● Task: Which lines of the data contain the string "Harmonic"? Copy every one.
--------
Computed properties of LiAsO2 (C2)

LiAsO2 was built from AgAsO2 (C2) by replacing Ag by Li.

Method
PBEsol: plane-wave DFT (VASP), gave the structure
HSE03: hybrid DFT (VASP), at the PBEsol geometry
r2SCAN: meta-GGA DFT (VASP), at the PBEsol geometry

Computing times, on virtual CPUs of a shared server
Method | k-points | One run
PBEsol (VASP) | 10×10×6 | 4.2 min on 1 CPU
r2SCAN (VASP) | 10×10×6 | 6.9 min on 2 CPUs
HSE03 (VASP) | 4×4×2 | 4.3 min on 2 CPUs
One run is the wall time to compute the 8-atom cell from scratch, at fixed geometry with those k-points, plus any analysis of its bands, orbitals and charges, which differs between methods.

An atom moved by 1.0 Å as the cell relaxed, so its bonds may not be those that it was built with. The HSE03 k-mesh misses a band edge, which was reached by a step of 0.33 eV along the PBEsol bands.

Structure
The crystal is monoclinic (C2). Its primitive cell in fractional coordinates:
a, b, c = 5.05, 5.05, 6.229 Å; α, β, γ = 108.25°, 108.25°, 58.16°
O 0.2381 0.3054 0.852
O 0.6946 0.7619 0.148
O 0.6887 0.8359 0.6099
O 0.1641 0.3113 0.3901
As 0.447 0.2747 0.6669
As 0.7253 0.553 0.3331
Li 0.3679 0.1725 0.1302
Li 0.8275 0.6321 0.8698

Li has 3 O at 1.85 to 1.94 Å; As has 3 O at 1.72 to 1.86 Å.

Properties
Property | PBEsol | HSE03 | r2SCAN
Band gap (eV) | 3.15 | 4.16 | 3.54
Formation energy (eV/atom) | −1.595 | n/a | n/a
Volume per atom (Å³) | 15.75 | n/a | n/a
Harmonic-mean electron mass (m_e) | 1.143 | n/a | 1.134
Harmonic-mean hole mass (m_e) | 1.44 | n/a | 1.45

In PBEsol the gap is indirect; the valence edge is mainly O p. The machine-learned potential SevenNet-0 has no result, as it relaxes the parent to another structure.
--------
● Task response:
Harmonic-mean electron mass (m_e) | 1.143 | n/a | 1.134
Harmonic-mean hole mass (m_e) | 1.44 | n/a | 1.45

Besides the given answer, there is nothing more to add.